What is needed => Find "meta-GGA formation enthalpy -0.4 eV/atom" and "- AgHg2BSe2S2 (space" in the records below. Copy the lines holding them and every line between, exactly, and no others.

Data to examine =>
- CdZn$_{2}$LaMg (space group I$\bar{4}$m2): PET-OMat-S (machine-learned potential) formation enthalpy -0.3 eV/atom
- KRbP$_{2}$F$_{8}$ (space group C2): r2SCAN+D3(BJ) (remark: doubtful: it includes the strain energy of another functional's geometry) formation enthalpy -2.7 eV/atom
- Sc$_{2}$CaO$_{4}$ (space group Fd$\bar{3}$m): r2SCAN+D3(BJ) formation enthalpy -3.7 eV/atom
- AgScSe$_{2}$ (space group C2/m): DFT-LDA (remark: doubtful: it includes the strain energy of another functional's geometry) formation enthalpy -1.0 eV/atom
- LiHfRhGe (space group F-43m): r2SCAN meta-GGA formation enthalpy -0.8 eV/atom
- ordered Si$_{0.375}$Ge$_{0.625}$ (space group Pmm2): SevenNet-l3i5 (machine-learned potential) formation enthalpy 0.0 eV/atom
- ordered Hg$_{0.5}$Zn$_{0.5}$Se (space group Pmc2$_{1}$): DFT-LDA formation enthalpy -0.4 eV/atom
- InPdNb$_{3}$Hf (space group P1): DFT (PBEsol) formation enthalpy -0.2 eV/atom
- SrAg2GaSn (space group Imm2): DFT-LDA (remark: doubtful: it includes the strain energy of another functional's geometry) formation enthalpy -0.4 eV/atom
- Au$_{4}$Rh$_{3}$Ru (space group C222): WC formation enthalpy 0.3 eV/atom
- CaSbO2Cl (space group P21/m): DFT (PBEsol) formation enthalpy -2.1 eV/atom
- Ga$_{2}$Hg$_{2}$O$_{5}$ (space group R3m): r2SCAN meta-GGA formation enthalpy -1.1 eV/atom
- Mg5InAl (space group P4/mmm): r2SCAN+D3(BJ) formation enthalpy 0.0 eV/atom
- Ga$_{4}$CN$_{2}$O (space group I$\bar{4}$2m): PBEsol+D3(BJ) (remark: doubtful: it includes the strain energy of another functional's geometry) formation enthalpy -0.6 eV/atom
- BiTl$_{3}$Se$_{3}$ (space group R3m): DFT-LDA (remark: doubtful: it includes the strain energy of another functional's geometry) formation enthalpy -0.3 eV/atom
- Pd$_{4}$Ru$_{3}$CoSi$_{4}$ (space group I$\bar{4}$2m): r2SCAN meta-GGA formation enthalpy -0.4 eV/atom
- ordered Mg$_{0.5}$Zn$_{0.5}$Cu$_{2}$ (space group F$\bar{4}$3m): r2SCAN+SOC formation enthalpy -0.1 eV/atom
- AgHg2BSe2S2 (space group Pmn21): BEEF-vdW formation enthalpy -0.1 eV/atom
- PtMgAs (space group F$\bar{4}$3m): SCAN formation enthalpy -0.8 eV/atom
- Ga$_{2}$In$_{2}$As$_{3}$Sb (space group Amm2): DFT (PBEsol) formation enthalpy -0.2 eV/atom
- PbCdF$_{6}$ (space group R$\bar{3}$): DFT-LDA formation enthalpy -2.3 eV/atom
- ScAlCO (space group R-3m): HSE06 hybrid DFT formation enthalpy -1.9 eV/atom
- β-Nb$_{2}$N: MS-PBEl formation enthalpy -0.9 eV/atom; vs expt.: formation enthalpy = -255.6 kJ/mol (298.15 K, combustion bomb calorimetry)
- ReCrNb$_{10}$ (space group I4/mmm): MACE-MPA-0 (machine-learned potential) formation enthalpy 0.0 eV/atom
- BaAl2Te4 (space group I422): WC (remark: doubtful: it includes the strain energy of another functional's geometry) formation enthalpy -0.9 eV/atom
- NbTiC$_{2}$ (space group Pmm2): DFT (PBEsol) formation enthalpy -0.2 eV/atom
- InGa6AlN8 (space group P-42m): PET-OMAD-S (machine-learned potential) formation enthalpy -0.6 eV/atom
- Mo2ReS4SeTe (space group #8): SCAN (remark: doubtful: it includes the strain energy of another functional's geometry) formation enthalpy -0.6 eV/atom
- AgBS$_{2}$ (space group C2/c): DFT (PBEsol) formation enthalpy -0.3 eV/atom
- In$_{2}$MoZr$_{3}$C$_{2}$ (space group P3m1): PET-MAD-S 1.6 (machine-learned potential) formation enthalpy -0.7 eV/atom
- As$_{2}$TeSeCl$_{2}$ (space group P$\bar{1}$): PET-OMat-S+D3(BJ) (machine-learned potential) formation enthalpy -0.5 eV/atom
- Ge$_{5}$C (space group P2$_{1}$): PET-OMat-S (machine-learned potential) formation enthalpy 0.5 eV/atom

Your response =>
- Pd$_{4}$Ru$_{3}$CoSi$_{4}$ (space group I$\bar{4}$2m): r2SCAN meta-GGA formation enthalpy -0.4 eV/atom
- ordered Mg$_{0.5}$Zn$_{0.5}$Cu$_{2}$ (space group F$\bar{4}$3m): r2SCAN+SOC formation enthalpy -0.1 eV/atom
- AgHg2BSe2S2 (space group Pmn21): BEEF-vdW formation enthalpy -0.1 eV/atom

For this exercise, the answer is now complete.